Another technique folks employ is to use a data hierarchy.  Within the hierarchy, you keep high resolution data, say 7 days, in the lowest level. Roll the data up from a 5 minute interval to a 1 hour interval into a second data tier.  Then roll up the 1 hour data to 12 hour data in a third data tier.  I actually know of a large service provider that does exactly this sort of thing.

Imagine mining through the data and you need to look at the CPU of 5 systems over the course of a year.  How has the CPU load grown or declined over time? Now overlay the significant configuration changes and patch applications over that time period.  Now, overlay the availability of the 5 systems over that time.

All of a sudden, what looks like a simple reporting exercise becomes a major production issue. You have to get data from 3 separate databases, munge it together, handle the graphing of elements where the X axis is not linear, and it becomes mission impossible.

Suggestions

If you're looking at moderate to heavy data spaces, consider the options you have.  Do not automatically assume that everything fits in an RDBMS space effectively.

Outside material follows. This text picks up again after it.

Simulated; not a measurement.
{"formula": "KLi6SbO6", "space_group": "R-3m", "property": "spin–orbit splittings at the band edges", "method": {"name": "r²SCAN with spin–orbit coupling", "program": "dft", "known_error": "In our tests on 11 semiconductors with no atom heavier than tellurium, r²SCAN's split-off energies were typically 5% under the measured ones (in Carrier and Wei, arXiv:cond-mat/0403409), while its gaps are usually too narrow, and its spin splittings have had only one test against measurement (Sakano et al., arXiv:1205.3005)."}, "notes": ["The bands, and so the gap, were made self-consistent with spin–orbit coupling, with no atom moved.", "The crystal has an inversion, which with time reversal keeps every level twofold, so no band's spins are split.", "The remaining notes are on the crystal's structure and ground state.", "The gap in r²SCAN is typically 20 to 30% too narrow, by our tests."], "values": {"r²SCAN_gap_without_the_coupling_eV": 4.15, "r²SCAN_gap_with_the_coupling_eV": 4.15, "valence_top_at": "Γ", "conduction_bottom_at": "Γ", "valence_spin_splitting_meV": 0, "valence_spin_splitting_coefficient_α_eV_Å": 0, "conduction_spin_splitting_meV": 0, "conduction_spin_splitting_coefficient_α_eV_Å": 0}, "structure": {"cell": {"a": 8.23, "c": 7.139}, "sites": [["K", "3a", 0, 0, 0], ["Li", "18g", 0.3435, 0, 0.5], ["Sb", "3b", 0, 0, 0.5], ["O", "18h", 0.1182, 0.8818, 0.655]], "relaxed_in": "r²SCAN", "starting_structure": "a calculated one, made by putting other elements into a structure from the Materials Project or the Crystallography Open Database and relaxing it with the learned potential PET-OMat"}, "ground_state": {"method": "r²SCAN", "program": "dft", "energy_above_hull_meV_per_atom": 0, "magnetic_order": "none"}, "notes_on_the_results": {"notes": ["Without the coupling, neither edge is a threefold level that lies clear of the other bands, so no split-off energy is given."]}, "run_times": {"this_property": ["r²SCAN+SOC single point with band energies (14 atoms, 80 k-points, with a search for the band edges over many further k-points): 7 s on 16 vCPUs (AMD EPYC)."]}}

The advantages of a Round Robin Data store are:


  • Space is preallocated
  • It is already aligned to time series
  • Relatively compact
  • Handles missing data


Other considerations are that when you read an RRD type store,you store a copy in memory and read from that.  Your data inserts do not get blocked.

There are certain disadvantages to RRD stores as well to include:


  • Concentration of RRD stores on given controllers can drive disk IO rather high.
  • Once you start down the road of RRD store distribution, how do you keep up with the when and where of your data in a transparent manner?
  • RRD doesn't fit the SQL paradigm.
If you need SQL, why not take a look at columnar databases?

Take a look see at Vertica or Calpont InfiniDB.

When you think about it, most time series data is ultra-simple.  Yet when you do a graph or report, you are always comparing one time series element to another.  A Columnar data LIVES here because the DB engine aligns the data by column and not row.

Another thought here is massive parallelism. If you can increase your IO and processing power, you can overcome large data challenges.  Go check out Greenplum. While it is based on PostgresQL, it sets up as appliances based on VM instances. So, you start out with a few servers and as your data grows, you install another "appliance" and go.  As you install more components, you add to the overall performance potential of the overall data warehouse.

If you can run without SQL, take a look atthe big Data and noSQL options like Casandra or Hadoop / MapReduce.

Links for you:


http://hadoop.apache.org/
http://hadoop.apache.org/mapreduce/

An interesting experiment:

Run RRD or JRobin stores under Hadoop and HDFS.  Use MapReduce to index the RRD Stores.

I wonder how that would scale compared to straight RRD stores, against an RDBMS, or a Columnar Database.